If there were one overqualified assistant coach in the game of volleyball, Rod Wilde would be it. Reading through his bio alone makes him overqualified on paper, but watching him on the court proves just how knowledgeable and passionate he is about the game.
The UW women’s volleyball program is lucky to have such a prominent name in volleyball history helping to teach what it takes to win. Wilde has had his share of victories throughout his career. In fact, since the first time he played volleyball, he has brought nothing but victories wherever he goes.
Growing up in Fort Dodge, Iowa, Wilde was saturated with volleyball. Having a mother and father who coached both at the high-school and YMCA level, there was no way he could avoid it.
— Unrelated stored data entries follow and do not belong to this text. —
Relaxed structures: WMoO6

A uniaxial stress strained WMoO6 along [0001]. Positive strain is tensile. The atoms and the rest of the lattice relaxed, so that the only stress is the imposed one.

WMoO6 (R3m), relaxed in AM05 (VASP):
{"group": "R3m", "cell": {"a": 5.401, "c": 13.324}, "sites": [["Mo", "3a", 0, 0, 0.4967], ["O", "9b", 0.0029, 0.5015, 0.2667], ["O", "9b", 0.1669, 0.3338, 0.1005], ["W", "3a", 0, 0, 0.9977]]}

WMoO6 (R3m), relaxed in mBEEF (VASP):
{"group": "R3m", "cell": {"a": 5.409, "c": 13.427}, "sites": [["Mo", "3a", 0, 0, 0.5052], ["O", "9b", 0.0011, 0.5005, 0.2322], ["O", "9b", 0.1671, 0.3343, 0.0658], ["W", "3a", 0, 0, 0.0045]]}

WMoO6 (R3m), relaxed in ωB97X (VASP):
{"group": "R3m", "cell": {"a": 5.404, "c": 13.49}, "sites": [["Mo", "3a", 0, 0, 0.4931], ["O", "9b", 0.0011, 0.5006, 0.2679], ["O", "9b", 0.1677, 0.3354, 0.1018], ["W", "3a", 0, 0, 0.9939]]}

WMoO6 (R3m), -1% uniaxial strain along [0001], relaxed in HSE06 (our DFT code):
{"group": "R3m", "cell": {"a": 5.401, "c": 13.219}, "sites": [["Mo", "3a", 0, 0, 0.5048], ["O", "9b", 0.0011, 0.5005, 0.2322], ["O", "9b", 0.1673, 0.3345, 0.066], ["W", "3a", 0, 0, 0.0043]]}

WMoO6 (R3m), -1% uniaxial strain along [0001], relaxed in PBEsol (our DFT code):
{"group": "R3m", "cell": {"a": 5.414, "c": 13.172}, "sites": [["Mo", "3a", 0, 0, 0.5027], ["O", "9b", 0.1671, 0.3342, 0.5663], ["O", "9b", 0.1679, 0.3358, 0.0666], ["W", "3a", 0, 0, 0.0024]]}

WMoO6 (R3m), -1% uniaxial strain along [0001], relaxed in r2SCAN (our DFT code):
{"group": "R3m", "cell": {"a": 5.419, "c": 13.237}, "sites": [["Mo", "3a", 0, 0, 0.5042], ["O", "9b", 0.1669, 0.3339, 0.5659], ["O", "9b", 0.1676, 0.3351, 0.0661], ["W", "3a", 0, 0, 0.0037]]}

WMoO6 (R3m), -1% uniaxial strain along [0001], relaxed in AM05 (VASP):
{"group": "R3m", "cell": {"a": 5.418, "c": 13.191}, "sites": [["Mo", "3a", 0, 0, 0.5031], ["O", "9b", 0.0008, 0.5004, 0.2329], ["O", "9b", 0.168, 0.3359, 0.0667], ["W", "3a", 0, 0, 0.0021]]}

WMoO6 (R3m), -1% uniaxial strain along [0001], relaxed in mBEEF (VASP):
{"group": "R3m", "cell": {"a": 5.424, "c": 13.293}, "sites": [["Mo", "3a", 0, 0, 0.495], ["O", "9b", 0.0007, 0.5003, 0.2674], ["O", "9b", 0.1673, 0.3347, 0.1011], ["W", "3a", 0, 0, 0.9958]]}

WMoO6 (R3m), -1% uniaxial strain along [0001], relaxed in ωB97X (VASP):
{"group": "R3m", "cell": {"a": 5.42, "c": 13.356}, "sites": [["Mo", "3a", 0, 0, 0.4933], ["O", "9b", 0.0008, 0.5004, 0.2678], ["O", "9b", 0.1678, 0.3357, 0.1018], ["W", "3a", 0, 0, 0.9941]]}

WMoO6 (R3m), +1% uniaxial strain along [0001], relaxed in HSE06 (our DFT code):
{"group": "R3m", "cell": {"a": 5.37, "c": 13.486}, "sites": [["Mo", "3a", 0, 0, 0.5052], ["O", "9b", 0.0005, 0.5003, 0.2321], ["O", "9b", 0.1675, 0.3351, 0.0659], ["W", "3a", 0, 0, 0.0047]]}

WMoO6 (R3m), +1% uniaxial strain along [0001], relaxed in PBEsol (our DFT code):
{"group": "R3m", "cell": {"a": 5.38, "c": 13.439}, "sites": [["Mo", "3a", 0, 0, 0.4968], ["O", "9b", 0.0015, 0.5007, 0.7672], ["O", "9b", 0.0031, 0.5015, 0.2669], ["W", "3a", 0, 0, 0.9972]]}

WMoO6 (R3m), +1% uniaxial strain along [0001], relaxed in r2SCAN (our DFT code):
{"group": "R3m", "cell": {"a": 5.387, "c": 13.505}, "sites": [["Mo", "3a", 0, 0, 0.5046], ["O", "9b", 0.1672, 0.3344, 0.5657], ["O", "9b", 0.1678, 0.3357, 0.066], ["W", "3a", 0, 0, 0.0042]]}

WMoO6 (R3m), +1% uniaxial strain along [0001], relaxed in AM05 (VASP):
{"group": "R3m", "cell": {"a": 5.384, "c": 13.457}, "sites": [["Mo", "3a", 0, 0, 0.4965], ["O", "9b", 0.0032, 0.5016, 0.2668], ["O", "9b", 0.1667, 0.3334, 0.1006], ["W", "3a", 0, 0, 0.9975]]}

WMoO6 (R3m), +1% uniaxial strain along [0001], relaxed in mBEEF (VASP):
{"group": "R3m", "cell": {"a": 5.395, "c": 13.561}, "sites": [["Mo", "3a", 0, 0, 0.5055], ["O", "9b", 0.0008, 0.5004, 0.2321], ["O", "9b", 0.1673, 0.3345, 0.0658], ["W", "3a", 0, 0, 0.0047]]}

WMoO6 (R3m), +1% uniaxial strain along [0001], relaxed in ωB97X (VASP):
{"group": "R3m", "cell": {"a": 5.389, "c": 13.626}, "sites": [["Mo", "3a", 0, 0, 0.493], ["O", "9b", 0.0014, 0.5007, 0.2679], ["O", "9b", 0.1675, 0.3351, 0.1019], ["W", "3a", 0, 0, 0.9937]]}

WMoO6 (R3m), +2% uniaxial strain along [0001], relaxed in HSE06 (our DFT code):
{"group": "R3m", "cell": {"a": 5.356, "c": 13.62}, "sites": [["Mo", "3a", 0, 0, 0.4946], ["O", "9b", 0.002, 0.501, 0.2675], ["O", "9b", 0.1668, 0.3336, 0.1013], ["W", "3a", 0, 0, 0.9951]]}

WMoO6 (R3m), +2% uniaxial strain along [0001], relaxed in PBEsol (our DFT code):
{"group": "R3m", "cell": {"a": 5.364, "c": 13.572}, "sites": [["Mo", "3a", 0, 0, 0.5034], ["O", "9b", 0.1675, 0.3351, 0.5661], ["O", "9b", 0.1683, 0.3367, 0.0664], ["W", "3a", 0, 0, 0.0031]]}

WMoO6 (R3m), +2% uniaxial strain along [0001], relaxed in r2SCAN (our DFT code):
{"group": "R3m", "cell": {"a": 5.372, "c": 13.639}, "sites": [["Mo", "3a", 0, 0, 0.5048], ["O", "9b", 0.1673, 0.3347, 0.5657], ["O", "9b", 0.168, 0.3359, 0.0659], ["W", "3a", 0, 0, 0.0044]]}

WMoO6 (R3m), +2% uniaxial strain along [0001], relaxed in AM05 (VASP):
{"group": "R3m", "cell": {"a": 5.368, "c": 13.59}, "sites": [["Mo", "3a", 0, 0, 0.4962], ["O", "9b", 0.0002, 0.5001, 0.7674], ["O", "9b", 0.0035, 0.5017, 0.2669], ["W", "3a", 0, 0, 0.9972]]}

WMoO6 (R3m), +2% uniaxial strain along [0001], relaxed in mBEEF (VASP):
{"group": "R3m", "cell": {"a": 5.381, "c": 13.695}, "sites": [["Mo", "3a", 0, 0, 0.5057], ["O", "9b", 0.0006, 0.5003, 0.232], ["O", "9b", 0.1674, 0.3347, 0.0657], ["W", "3a", 0, 0, 0.005]]}

WMoO6 (R3m), +2% uniaxial strain along [0001], relaxed in ωB97X (VASP):
{"group": "R3m", "cell": {"a": 5.374, "c": 13.76}, "sites": [["Mo", "3a", 0, 0, 0.4928], ["O", "9b", 0.0017, 0.5009, 0.268], ["O", "9b", 0.1674, 0.3348, 0.102], ["W", "3a", 0, 0, 0.9935]]}

WMoO6 (R3m), +2% uniaxial strain along [0001], other dimensions held, relaxed in HSE06 (our DFT code):
{"group": "R3m", "cell": {"a": 5.386, "c": 13.62}, "sites": [["Mo", "3a", 0, 0, 0.5057], ["O", "9b", 0.0015, 0.5008, 0.2319], ["O", "9b", 0.167, 0.334, 0.0657], ["W", "3a", 0, 0, 0.0052]]}

WMoO6 (R3m), +2% uniaxial strain along [0001], other dimensions held, relaxed in PBEsol (our DFT code):
{"group": "R3m", "cell": {"a": 5.397, "c": 13.572}, "sites": [["Mo", "3a", 0, 0, 0.4963], ["O", "9b", 0.0005, 0.5002, 0.7673], ["O", "9b", 0.002, 0.501, 0.2671], ["W", "3a", 0, 0, 0.9967]]}

WMoO6 (R3m), +2% uniaxial strain along [0001], other dimensions held, relaxed in r2SCAN (our DFT code):
{"group": "R3m", "cell": {"a": 5.402, "c": 13.639}, "sites": [["Mo", "3a", 0, 0, 0.4949], ["O", "9b", 0.0001, 0.5001, 0.7677], ["O", "9b", 0.0013, 0.5007, 0.2676], ["W", "3a", 0, 0, 0.9954]]}

WMoO6 (R3m), +2% uniaxial strain along [0001], other dimensions held, relaxed in AM05 (VASP):
{"group": "R3m", "cell": {"a": 5.401, "c": 13.59}, "sites": [["Mo", "3a", 0, 0, 0.4959], ["O", "9b", 0.0022, 0.5011, 0.267], ["O", "9b", 0.1672, 0.3344, 0.1008], ["W", "3a", 0, 0, 0.9969]]}

WMoO6 (R3m), +2% uniaxial strain along [0001], other dimensions held, relaxed in mBEEF (VASP):
{"group": "R3m", "cell": {"a": 5.409, "c": 13.695}, "sites": [["Mo", "3a", 0, 0, 0.506], ["O", "9b", 0.0017, 0.5009, 0.2319], ["O", "9b", 0.1668, 0.3336, 0.0656], ["W", "3a", 0, 0, 0.0053]]}

WMoO6 (R3m), +2% uniaxial strain along [0001], other dimensions held, relaxed in ωB97X (VASP):
{"group": "R3m", "cell": {"a": 5.404, "c": 13.76}, "sites": [["Mo", "3a", 0, 0, 0.4926], ["O", "9b", 0.0004, 0.5002, 0.2681], ["O", "9b", 0.168, 0.3361, 0.102], ["W", "3a", 0, 0, 0.9934]]}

“The Wilde bunch all played volleyball together, and early on I decided I wanted to see how far I could go in the sport,” Wilde said. “Volleyball wasn’t big in Iowa for boys, so I started out at the recreational level at the YMCA playing for my dad’s team.”
Wilde next became a setter on his mother’s volleyball team. Referring to himself as “peanut,” setting was the only position that would allow him a spot on the court. He didn’t have the height, but he had the competitive drive inherited from his father to take on the leadership role of setter.
Wilde attended college at Pepperdine University in California on a volleyball scholarship when men’s volleyball was more popular than men’s basketball. Each year he started, and each year the Waves went to the NCAA tournament. He was a three-time All-American, and in 1978, his senior year, he sent the Waves to the NCAA championship. Until Wilde came to Pepperdine, the Waves had never gone to the final four.
After college Wilde knew that he wanted to keep on playing.
“The opportunity came to play for a professional team called the IVA (International Volleyball Association), and they had a bunch of teams that focused primarily in the West Coast,” Wilde said. “I played two years for the Tuscan Sky, and we won the championship my rookie year.”
After dominating both in college and on the professional level, Wilde took the next step and went to try out for the 1984 men’s Olympic volleyball team. Six weeks after making the final cut, he broke his leg in Russia. The Olympics were in nine weeks, and it wasn’t enough time for his leg to heal.
The ’84 Olympics marked the first time men’s volleyball won a gold medal, and it was a huge breakthrough for the sport.
“I didn’t actually get to play in the ’84 Olympics, and we won the gold medal,” Wilde said. “All the big names that you hear in men’s volleyball were on that team, and after the Olympics they stayed together, and I started to move toward coaching. Since I was around the game so much growing up it helped me decide where I wanted to go with the sport, and I found that I wanted to go into coaching.”
Coach Wilde has coached just about every team in the world of volleyball. He returned to Pepperdine as the men’s head coach from 1985 to 1987, and in 1986 he led his team to the NCAA championship. After achieving that goal he moved to UC-San Diego to be the men’s coach from 1991 to 1993. He made his move into women’s volleyball in 1985 when he coached at Drake University. Now as an assistant for the Badgers, he intends to stay settled and lead this team to a championship.
“I have won a national championship as a player and as a men’s coach at Pepperdine, and now I want to win a national championship with women, and I would be the only person to have done each of these categories,” Wilde said.
Wilde thought Wisconsin would be the perfect place to accomplish this goal due to the fact that the Badgers’ program was growing strong and that he also knew people on the staff that he would enjoy working with. Head coach Pete Waite, the other assistant coach Christy Johnson and Wilde complement each other, and all have different coaching roles. Wilde would compare his role to that of a firecracker.
“I have red hair, and it comes through on the court. I am very intense and competitive, and I think I balance out the other coaches,” Wilde said. “Christy takes on the motherly role, and Pete takes on the head coaching role, and I am there to fill in what the team needs.”
The players would agree that coach Wilde brings a fiery personality to the team and teaches them more about the game.
“He is very knowledgeable about the game, so after everything you do he can say something, whether it is a body movement or thinking about something a different way,” senior setter Morgan Shields said.